Question

How do you calculate the surface area to volume ratio of a cylinder?

Answer 1

Hint: In the given question, we have been asked to find the ratio of surface area of cylinder to the volume of cylinder. In order to find the ratio, we will need to simply divide the surface area of the cylinder by the volume of the cylinder. The formula of surface area of cylinder is given by \[2\pi {{r}^{2}}+2\pi rh\] and the formula of the volume of the cylinder is given by\[\pi {{r}^{2}}h\].

Complete step-by-step solution:
We have the given 3-dimensional shape i.e. cylinder

Surface area of the cylinder is given by the formula;
Surface area of cylinder = area of the circular top + area of the circular bottom + area of the side
As we know that,
Area of circle = \[\pi {{r}^{2}}\]
Area of the side i.e. in rectangular form when we open it = \[length\times breadth\]
As we can see that the length is equal to the circumference of a circle.
Thus,
Area of the side i.e. in rectangular form when we open it = \[length\times breadth=2\pi r\times h\]
Therefore,
Surface area of cylinder = area of the circular top + area of the circular bottom + area of the side
\[\Rightarrow \pi {{r}^{2}}+\pi {{r}^{2}}+2\pi rh\]
\[\Rightarrow 2\pi {{r}^{2}}+2\pi rh\]
Surface area of the cylinder = \[2\pi {{r}^{2}}+2\pi rh\]
Now,
The volume of the cylinder is given by the formula;
Volume of a cylinder = \[\pi {{r}^{2}}h\]
So,
We have given the ratio of surface area of the cylinder to the volume of the cylinder;
\[\Rightarrow \dfrac{surface\ area\ of\ cylinder}{volume\ of\ cylinder}=\dfrac{2\pi {{r}^{2}}+2\pi rh}{\pi {{r}^{2}}h}\]
Here, ‘r’ is the radius of the cylinder and ‘h’ is the height of the cylinder.
Let take an example;
Suppose we have a cylinder of radius 6cm and height 12cm.
Then,
Surface area of the cylinder = \[2\pi {{r}^{2}}+2\pi rh=2\pi {{\left( 6 \right)}^{2}}+2\pi \times 6\times 12=72\pi +144\pi =216\pi \]
Therefore, the surface area of the cylinder is\[216\pi \].
Volume of the cylinder = \[\pi {{r}^{2}}h=\pi {{\left( 6 \right)}^{2}}\times 12=\pi \times 36\times 12=432\pi \]
Therefore, the volume of the cylinder is\[432\pi \].
Now,
The ratio of surface area of the cylinder to the volume of the cylinder;
\[\Rightarrow \dfrac{surface\ area\ of\ cylinder}{volume\ of\ cylinder}=\dfrac{2\pi {{r}^{2}}+2\pi rh}{\pi {{r}^{2}}h}=\dfrac{216\pi }{432\pi }=\dfrac{1}{2}\]
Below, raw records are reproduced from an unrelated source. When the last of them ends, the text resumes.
First-principles data

With r2SCAN+U, we obtain for Sn2NiF6 in C2/c an average QTAIM atomic volume of Ni of 9.0 Å^3, an average QTAIM atomic volume of Sn of 22.0 Å^3 and an average QTAIM atomic volume of F of 14.9 Å^3.
With r2SCAN+rVV10, we obtain for Fr3H2Cl in P-3m1 an average QTAIM atomic volume of Fr of 46.4 Å^3, an average QTAIM atomic volume of H of 20.0 Å^3 and an average QTAIM atomic volume of Cl of 38.3 Å^3.
Calculations on SnAs in I4mm with r2SCAN+rVV10 yield an average QTAIM atomic volume of Sn of 22.7 Å^3 and an average QTAIM atomic volume of As of 26.4 Å^3.
Calculations on Ga2Y5As in I4/mcm with r2SCAN yield an average QTAIM atomic volume of Y of 19.2 Å^3, an average QTAIM atomic volume of Ga of 32.8 Å^3 and an average QTAIM atomic volume of As of 36.9 Å^3.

Simulation summary

| Crystal | Space group | Case | Functional | Remark | Result |
|---|---|---|---|---|---|
| diamond cubic elemental silicon | - | complex of boron on a lattice site and indium on a lattice site, charge-state-specific ground-state geometry | hybrid DFT (HSE06) | the spin is unsure | transition level above the valence band top at a hydrostatic volume change of -1.5% (0/-1) 0.231 eV; transition level above the valence band top at a hydrostatic volume change of +1.5% (0/-1) 0.265 eV; transition level above the valence band top at -2% biaxial strain in the (001) plane in the most favourable orientation (0/-1) 0.167 eV; transition level above the valence band top at +2% biaxial strain in the (001) plane in the most favourable orientation (0/-1) 0.131 eV; transition level above the valence band top at -1% strain under uniaxial stress along [110] in the most favourable orientation (0/-1) 0.193 eV; transition level above the valence band top at +1% strain under uniaxial stress along [110] in the most favourable orientation (0/-1) 0.229 eV |
| 3C-carborundum | F-43m | complex of boron at the carbon position and boron at the carbon position, charge-state-specific ground-state geometry | hybrid DFT (HSE06) | not checked against measurements | transition level above the valence band top at a hydrostatic volume change of -1.5% (0/-1) 1.224 eV; transition level above the valence band top at a hydrostatic volume change of +1.5% (0/-1) 1.163 eV; transition level above the valence band top at -2% biaxial strain in the (001) plane in the most favourable orientation (0/-1) 1.379 eV; transition level above the valence band top at +2% biaxial strain in the (001) plane in the most favourable orientation (0/-1) 1.079 eV; transition level above the valence band top at -1% strain under uniaxial stress along [110] in the most favourable orientation (0/-1) 1.269 eV; transition level above the valence band top at +1% strain under uniaxial stress along [110] in the most favourable orientation (0/-1) 1.162 eV |
| monoclinic hafnium(IV) oxide | P21/c | rhodium at the hafnium position, charge-state-specific ground-state geometry | hybrid DFT (HSE06) | the spin is unsure; the supercell may bias an open shell's anisotropy; not checked against measurements | transition level above the valence band top at a hydrostatic volume change of -1.5% (+1/0) 0.884 eV; transition level above the valence band top at a hydrostatic volume change of +1.5% (+1/0) 0.909 eV; transition level above the valence band top at -2% biaxial strain in the (001) plane (+1/0) 0.997 eV; transition level above the valence band top at +2% biaxial strain in the (001) plane (+1/0) 0.817 eV; transition level above the valence band top at -1% strain under uniaxial stress along [100] (+1/0) 0.925 eV; transition level above the valence band top at +1% strain under uniaxial stress along [100] (+1/0) 0.861 eV |
| c-diindium trioxide | - | cadmium at the indium position, charge-state-specific ground-state geometry | hybrid DFT (HSE06) | the supercell may bias an open shell's anisotropy; not checked against measurements | transition level above the valence band top at a hydrostatic volume change of -1.5% (0/-1) 0.913 eV; transition level above the valence band top at a hydrostatic volume change of +1.5% (0/-1) 0.861 eV; transition level above the valence band top at -2% biaxial strain in the (001) plane in the most favourable orientation (0/-1) 0.890 eV; transition level above the valence band top at +2% biaxial strain in the (001) plane in the most favourable orientation (0/-1) 0.839 eV; transition level above the valence band top at -1% strain under uniaxial stress along [110] in the most favourable orientation (0/-1) 0.897 eV; transition level above the valence band top at +1% strain under uniaxial stress along [110] in the most favourable orientation (0/-1) 0.887 eV |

When orthorhombic Hf<sub>2</sub>Sb<sub>3</sub>Sc<sub>3</sub> (Cmcm, #63) is calculated with DFT-r2SCAN, the Wulff-averaged surface energy is 0.85 J/m^2, the area fraction of the dominant facet family in the Wulff shape is 53 %, the Wulff shape flatness is 1.56, the elongation of the equilibrium crystal habit is 1.01, the sphericity Ψ of the equilibrium particle shape is 0.84 and the energy of formation of a 5 nm nanocrystal is -0.668 eV atom⁻¹.
When RbTa(PO4)2 (C2/m) is calculated with DFT-r2SCAN, the Wulff-averaged surface energy is 0.47 J/m^2, the area fraction of the dominant facet family in the Wulff shape is 54 %, the Wulff shape flatness is 3.188, the elongation of the equilibrium crystal habit is 1.09, the sphericity Ψ of the equilibrium particle shape is 0.72 and the energy of formation of a 5 nm nanocrystal is -2.598 eV atom⁻¹.
We ran DFT-r2SCAN on monoclinic HfO<sub>2</sub> and found that its Wulff-averaged surface energy is 1.40 J/m^2, its area fraction of the dominant facet family in the Wulff shape is 48 %, its Wulff shape flatness is 1.12, its elongation of the equilibrium crystal habit is 1.05, its sphericity Ψ of the equilibrium particle shape is 0.893 and its energy of formation of a 5 nm nanocrystal is -3.666 eV atom⁻¹.
We ran DFT-r2SCAN on B20 RuSi and found that its Wulff-averaged surface energy is 2.347 J/m^2, its Wulff shape flatness is 1, its elongation of the equilibrium crystal habit is 1 and its energy of formation of a 5 nm nanocrystal is -0.419 eV atom⁻¹.
When AuTi5N4 (P6_3/mmc) is calculated with DFT-r2SCAN, the Wulff-averaged surface energy is 1.974 J/m^2, the Wulff shape flatness is 1.04, the elongation of the equilibrium crystal habit is 1, the sphericity Ψ of the equilibrium particle shape is 0.93 and the energy of formation of a 5 nm nanocrystal is -1.473 eV atom⁻¹.
When hexagonal In<sub>2</sub>MgN<sub>2</sub> (P6<sub>3</sub>/mmc, #194) is calculated with r2SCAN+rVV10, the Wulff-averaged surface energy is 1.55 J/m^2, the area fraction of the dominant facet family in the Wulff shape is 35 %, the Wulff shape flatness is 1, the elongation of the equilibrium crystal habit is 1.35, the sphericity Ψ of the equilibrium particle shape is 0.95 and the energy of formation of a 5 nm nanocrystal is -0.230 eV atom⁻¹.
When chalcopyrite-ordered GaSb<sub>0.5</sub>As<sub>0.5</sub> is calculated with r2SCAN+rVV10, the Wulff-averaged surface energy is 0.774 J/m^2, the area fraction of the dominant facet family in the Wulff shape is 53 %, the Wulff shape flatness is 1, the elongation of the equilibrium crystal habit is 1.03, the sphericity Ψ of the equilibrium particle shape is 0.94 and the energy of formation of a 5 nm nanocrystal is -0.151 eV atom⁻¹.
When tetragonal AsNb<sub>3</sub> (P4<sub>2</sub>/n, #86) is calculated with r2SCAN+rVV10, the Wulff-averaged surface energy is 2.26 J/m^2, the area fraction of the dominant facet family in the Wulff shape is 38 %, the Wulff shape flatness is 1, the elongation of the equilibrium crystal habit is 1.16, the sphericity Ψ of the equilibrium particle shape is 0.94 and the energy of formation of a 5 nm nanocrystal is -0.217 eV atom⁻¹.
When InRuO4 (P2/c) is calculated with DFT-r2SCAN, the Wulff-averaged surface energy is 1.19 J/m^2, the area fraction of the dominant facet family in the Wulff shape is 36 %, the Wulff shape flatness is 1.01, the elongation of the equilibrium crystal habit is 1.44, the sphericity Ψ of the equilibrium particle shape is 0.91 and the energy of formation of a 5 nm nanocrystal is -1.260 eV atom⁻¹.
When orthorhombic Au<sub>2</sub>CuSr<sub>3</sub> (Cmcm, #63) is calculated with r2SCAN+rVV10, the Wulff-averaged surface energy is 0.68 J/m^2, the area fraction of the dominant facet family in the Wulff shape is 41 %, the Wulff shape flatness is 1.224, the elongation of the equilibrium crystal habit is 1, the sphericity Ψ of the equilibrium particle shape is 0.92 and the energy of formation of a 5 nm nanocrystal is -0.374 eV atom⁻¹.
When monoclinic As<sub>2</sub>Te<sub>4</sub>Zr<sub>5</sub> (C2/m, #12) is calculated with r2SCAN+rVV10, the Wulff-averaged surface energy is 0.753 J/m^2, the area fraction of the dominant facet family in the Wulff shape is 41 %, the Wulff shape flatness is 1.39, the elongation of the equilibrium crystal habit is 1.02, the sphericity Ψ of the equilibrium particle shape is 0.84 and the energy of formation of a 5 nm nanocrystal is -1.020 eV atom⁻¹.
We ran r2SCAN+rVV10 on tetragonal B<sub>2</sub>CoMn<sub>2</sub> (P4/mbm, #127) and found that its Wulff-averaged surface energy is 3.128 J/m^2, its area fraction of the dominant facet family in the Wulff shape is 36 %, its Wulff shape flatness is 1, its elongation of the equilibrium crystal habit is 1, its sphericity Ψ of the equilibrium particle shape is 0.95 and its energy of formation of a 5 nm nanocrystal is -0.202 eV atom⁻¹.
We ran DFT-r2SCAN on MnIr2 (Cmmm) and found that its Wulff-averaged surface energy is 2.44 J/m^2, its Wulff shape flatness is 1.03, its elongation of the equilibrium crystal habit is 1, its sphericity Ψ of the equilibrium particle shape is 0.93 and its energy of formation of a 5 nm nanocrystal is -0.030 eV atom⁻¹.
When rhombohedral B<sub>2</sub>Cr (R-3m, #166) is calculated with DFT-r2SCAN (remark: with most of the surface rearranged), the Wulff-averaged surface energy is 2.626 J/m^2, the Wulff shape flatness is 1, the elongation of the equilibrium crystal habit is 1.14, the sphericity Ψ of the equilibrium particle shape is 0.95 and the energy of formation of a 5 nm nanocrystal is -0.178 eV atom⁻¹.
We ran DFT-PBEsol on tetragonal CdHg<sub>4</sub>Se<sub>4</sub>Te (I-4m2, #119) and found that its Wulff-averaged surface energy is 0.21 J/m^2, its area fraction of the dominant facet family in the Wulff shape is 35 %, its Wulff shape flatness is 1.25, its elongation of the equilibrium crystal habit is 1, its sphericity Ψ of the equilibrium particle shape is 0.92 and its energy of formation of a 5 nm nanocrystal is -0.208 eV atom⁻¹.
We ran r2SCAN+rVV10 on orthorhombic GeNTi<sub>3</sub> (Cmcm, #63) and found that its Wulff-averaged surface energy is 2.27 J/m^2, its area fraction of the dominant facet family in the Wulff shape is 51 %, its Wulff shape flatness is 1.02, its elongation of the equilibrium crystal habit is 1.18, its sphericity Ψ of the equilibrium particle shape is 0.91 and its energy of formation of a 5 nm nanocrystal is -1.059 eV atom⁻¹.
We ran DFT-r2SCAN on monoclinic N<sub>4</sub>Sc<sub>2</sub>Zr<sub>3</sub> (C2/m, #12) and found that its Wulff-averaged surface energy is 1.56 J/m^2, its area fraction of the dominant facet family in the Wulff shape is 64 %, its Wulff shape flatness is 1.051, its elongation of the equilibrium crystal habit is 1.02, its sphericity Ψ of the equilibrium particle shape is 0.83 and its energy of formation of a 5 nm nanocrystal is -1.655 eV atom⁻¹.
We ran r2SCAN+U on orthorhombic CoCs<sub>2</sub>O<sub>3</sub> (Cmcm, #63) and found that its Wulff-averaged surface energy is 0.25 J/m^2, its area fraction of the dominant facet family in the Wulff shape is 55 %, its Wulff shape flatness is 2.23, its elongation of the equilibrium crystal habit is 1.148, its sphericity Ψ of the equilibrium particle shape is 0.78 and its energy of formation of a 5 nm nanocrystal is -1.324 eV atom⁻¹.
We ran r2SCAN+D4 on ZrGeTe4 (Cmc21) and found that its Wulff-averaged surface energy is 0.29 J/m^2.
When cubic TiW<sub>7</sub> (Im-3m, #229) is calculated with DFT-PBEsol, the Wulff-averaged surface energy is 3.58 J/m^2, the Wulff shape flatness is 1, the elongation of the equilibrium crystal habit is 1, the sphericity Ψ of the equilibrium particle shape is 0.96 and the energy of formation of a 5 nm nanocrystal is 0.363 eV atom⁻¹.
When orthorhombic La<sub>3</sub>PtSi<sub>3</sub> (Imm2, #44) is calculated with r2SCAN+rVV10, the Wulff-averaged surface energy is 1.02 J/m^2, the area fraction of the dominant facet family in the Wulff shape is 43 %, the Wulff shape flatness is 1.27, the elongation of the equilibrium crystal habit is 1.12, the sphericity Ψ of the equilibrium particle shape is 0.89 and the energy of formation of a 5 nm nanocrystal is -0.723 eV atom⁻¹.
When orthorhombic C<sub>4</sub>Ti<sub>3</sub>V (Cmmm, #65) is calculated with DFT-PBEsol, the Wulff-averaged surface energy is 1.704 J/m^2, the Wulff shape flatness is 1, the elongation of the equilibrium crystal habit is 1.05, the sphericity Ψ of the equilibrium particle shape is 0.81 and the energy of formation of a 5 nm nanocrystal is -0.666 eV atom⁻¹.
We ran rev-vdW-DF2 on vulcanite CuTe and found that its Wulff-averaged surface energy is 0.33 J/m^2, its area fraction of the dominant facet family in the Wulff shape is 49 %, its Wulff shape flatness is 2.19, its elongation of the equilibrium crystal habit is 1.67, its sphericity Ψ of the equilibrium particle shape is 0.77 and its energy of formation of a 5 nm nanocrystal is 0.030 eV atom⁻¹.
We ran r2SCAN+rVV10 on orthorhombic In<sub>5</sub>La (Cmmm, #65) and found that its Wulff-averaged surface energy is 0.71 J/m^2, its Wulff shape flatness is 1.036, its elongation of the equilibrium crystal habit is 1.04, its sphericity Ψ of the equilibrium particle shape is 0.94 and its energy of formation of a 5 nm nanocrystal is -0.220 eV atom⁻¹.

{"formula": "LuSe2", "sg": "Pmmn", "case": "-1.5% uniaxial strain along [100]", "xc": "GGA-PBEsol", "longest Lu–neighbour distance in the first coordination sphere [Å]": 2.978, "average strain perpendicular to the loading direction [%]": 0.519}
Calculated properties

At the WC level, In$_2$AgNaSe$_4$ (#42) shows a theoretical electronic band gap of 0.39 eV. At the HISS level, Eu$_2$H$_3$Cl (#164) shows a volume per atom of 16.3 Å^3/atom. According to MACE-MPA-0 (machine-learned potential), Ga$_2$In$_5$SbN$_8$ (#156) has a G$_{Hill}$ of 19.74 GPa, an isotropic Young's modulus in the Voigt–Reuss–Hill (VRH) scheme of 56.02 GPa, a stiffness matrix element C11 of 178.5 GPa, a stiffness matrix element C12 of 83.71 GPa, a stiffness matrix element C13 of 77.13 GPa and a stiffness matrix element C33 of 206.6 GPa. At the r²SCAN+D3(BJ) level, NaC$_9$H$_7$O$_7$ (#2) (remark: doubtful) shows a directional harmonic mean hole mass ⟨1/m$_h$*⟩⁻¹ of 2.442 m0. At the rev-vdW-DF2 level, La3Cu2Zn4 (C2/m) shows a DOS within ~0.2 eV of E$_F$ of 0.891 states/eV per atom. At the RPA@r²SCAN level, CuMoNb$_2$ (#123) shows a formation energy of 0.02 eV atom⁻¹. At the mTASK level, HgCrTe$_4$ (#10) shows a DOS within ~0.4 eV of E$_F$ of 0.351 states/eV per atom and a maximum spin magnetic moment on a single atom of 3.498 Bohr magnetons. According to BEEF-vdW, Pd$_3$Ge (#59) has an optical reflectivity at a wavelength of 589 nm of 58.11 %, a refractive index at 589 nm of 2.438, a 589 nm extinction coefficient of 3.385, a refractive index at 193 nm of 1.461 and a 193 nm extinction coefficient of 1.815.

According to HSE06 hybrid DFT, Pd on Si's site in α-quartz SiO2 in P3221 has a zero-phonon energy for electron capture at a centre of charge 0 of 5.11 eV, a lattice relaxation energy for electron capture by the 0 charge state of 1.07 eV, an average phonon energy ⟨ħω⟩ for electron trapping at a defect of charge 0 of 102 meV, a classical barrier for nonradiative electron capture in the 0 charge state of 3.81 eV, a photoluminescence peak energy for radiative recombination of a conduction-band electron with the defect in charge state 0 of 4.04 eV and a spectral width of the emission at T = 300 K (e⁻ capture, initial q = 0) of 0.79 eV.
According to HSE06 hybrid DFT, a boron interstitial (Bᵢ) in zeta-diniobium pentoxide (remark: a lower state may be missing; this method missed its lab check on levels) has a zero-phonon transition energy for hole capture by the q = +2 defect of 3.42 eV, a reorganization energy for hole capture by the q = +2 defect of 0.83 eV, an average phonon energy ⟨ħω⟩ for hole trapping at a defect of charge +2 of 94 meV, a lower bound on the Huang–Rhys factor S for hole capture in charge state +2 of 8.8, a classical activation energy for non-radiative capture of a hole by the defect with charge +2 of 2.04 eV and a luminescence peak if a centre of charge +2 captures a hole radiatively of 2.60 eV.
At the HSE06 hybrid DFT level, Ru on Si's site in Si2ON2 in Cmc21 shows a zero-phonon transition energy for hole capture by the q = -1 defect of 3.58 eV, a reorganization energy for hole capture by the q = -1 defect of 1.15 eV, an average phonon energy ⟨ħω⟩ for hole trapping at a defect of charge -1 of 81 meV, a lower bound on the Huang–Rhys factor S for hole capture in charge state -1 of 14.2, a classical activation energy for non-radiative capture of a hole by the defect with charge -1 of 1.28 eV and a luminescence peak if a centre of charge -1 captures a hole radiatively of 2.43 eV.
According to HSE06 hybrid DFT, substitutional zirconium on the boron site (Zr_B) in cubic boron nitride (remark: not converged with the cell's size; this method missed its lab check on levels) has a zero-phonon transition energy for hole capture by the q = 0 defect of 4.69 eV, a reorganization energy for hole capture by the q = 0 defect of 0.55 eV, an average phonon energy ⟨ħω⟩ for hole trapping at a defect of charge 0 of 111 meV, a lower bound on the Huang–Rhys factor S for hole capture in charge state 0 of 5.0, a classical activation energy for non-radiative capture of a hole by the defect with charge 0 of 7.78 eV and a luminescence peak if a centre of charge 0 captures a hole radiatively of 4.14 eV.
[transition-state theory on optB88-vdW//r2SCAN+rVV10 (no better than guessing on published processes)] clean ruthenium (0001) versus OH-terminated amorphous HfO₂ (6.7 OH/nm²), initial uptake of tricarbonyl(trimethylenemethane)ruthenium after the inhibitor (dimethylamino)trimethylsilane (100 Pa; a full layer wherever it stays), under 10 Pa of precursor (remark: r2SCAN+rVV10 missed its lab check on sticking probabilities; first steps on ideal surfaces, not a film's selectivity; one patch of a glass that a learned potential made; the limits are for a further step that takes 1 s or no time; this approach missed its lab check on selectivity; uptake on HfO2 is rough; uptake on Ru(0001) is rough): lower bound on log10(r_uptake on Ru(0001) / r_uptake on HfO₂) at 150 °C = 7.9, lower bound on log10(r_uptake on Ru(0001) / r_uptake on HfO₂) at 250 °C = 6.4, upper bound on log10 of the uptake-rate ratio, Ru(0001) to HfO₂, at 150 °C = 9.6, upper bound on log10 of the uptake-rate ratio, Ru(0001) to HfO₂, at 250 °C = 10.2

Computed values

| Formula | Symmetry | Case | Method | Theoretical bandgap [eV] | experiment |
|---|---|---|---|---|---|
| Rb2AgBr7 | I4/mmm | - | MS1 | 1.0 | - |
| Pt2NiSi3 | R3m | -3% biaxial strain in the (11-20) plane, other dimensions held | HSE06 | 0.0 | - |
| Ca2MgO2I2 | C2/m | - | HSE06 | 4.4 | - |
| ScSbS | P4/nmm | +3% uniaxial strain along [001] | TPSS | 0.0 | - |
| HfPSe | Immm | - | HSE06 | 0.0 | - |
| C18H16Cl2N4Pd | P-1 | at 1.5 GPa | LDA | 2.4 | - |
| CaYAg2Ga4 | Amm2 | -1.5% uniaxial strain along [100] | r²SCAN | 0.0 | - |
| Ga4TeSe3 | R3m | - | HSE06+D3 | 1.7 | - |
| MgLaNi2As2 | P-3m1 | - | PBEsol+DMFT | 0.0 | - |
| RuIr6Ni | P4/mmm | - | r²SCAN | 0.0 | - |
| FePd4 | I4/m | spins 120° spiral | LDA | 0.0 | - |
| Cd5SSeTe3 | R3m | +4.5% biaxial strain in the (0001) plane, other dimensions held | HSE06 | 1.0 | - |
| La4Zn4Al3In | Pm | - | HSE06 | 0.0 | - |
| VS2 (vanadium disulfide) | P42/mnm | +2.25% shear strain between [001] and [110] | OFR2 | 0.0 | - |
| Y4Pt4GaSn | P4/mbm | - | r²SCAN | 0.0 | - |
| NaScTe2 | R-3m | - | LDA+U+SOC | 0.2 | band gap 1.2 eV (powder, optical absorption) |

DFT results

Calculations on L10 PdAu in P4/mmm, no. 123 with GGA-PBEsol yield a ħω_p (directional average) of 6.557 eV, a ħω_p,ab of 6.750 eV, a ħω_p,c of 6.154 eV, a product of resistivity and electron mean free path, averaged over directions of 9.134 10⁻¹⁶ Ω m², a ρλ perpendicular to the c-axis of 8.191 10⁻¹⁶ Ω m² and an out-of-plane (c-axis) ρλ product of 11.87 10⁻¹⁶ Ω m².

First-principles data

## Ti$_{4}$InC$_{2}$P (space group P-6m2), Sc$_{Ti}$ center (site 2 of 2), 1 in every 16 substituted
LDA results
remark: doubtful: it includes the strain energy of another functional's geometry
substitution energy: 0.41 eV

Computed values

| compound | symmetry | theory | remark | top zone-centre optical mode [cm^-1] |
|---|---|---|---|---|
| β-Cu2HgI4 | I-42m | DFT-LDA | without LO-TO splitting | 162 |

Therefore the ratio of surface area of the cylinder to the volume of the cylinder is \[\dfrac{1}{2}\].

Note: A cylinder is a three dimensional figure i.e. a figure that has length, breadth and the height. The key note is that the units for surface area would be \[c{{m}^{2}}\]or\[{{m}^{2}}\], whereas the units for the volume of the 3-D figure would be\[c{{m}^{3}}\ or\ {{m}^{3}}\]. To solve the question easily, do not put the value of \[\pi \]while calculating the ratio of surface area to volume as it will cancel out in the simplification and you will get the required ratio in an easy way as it will not complicate the answer.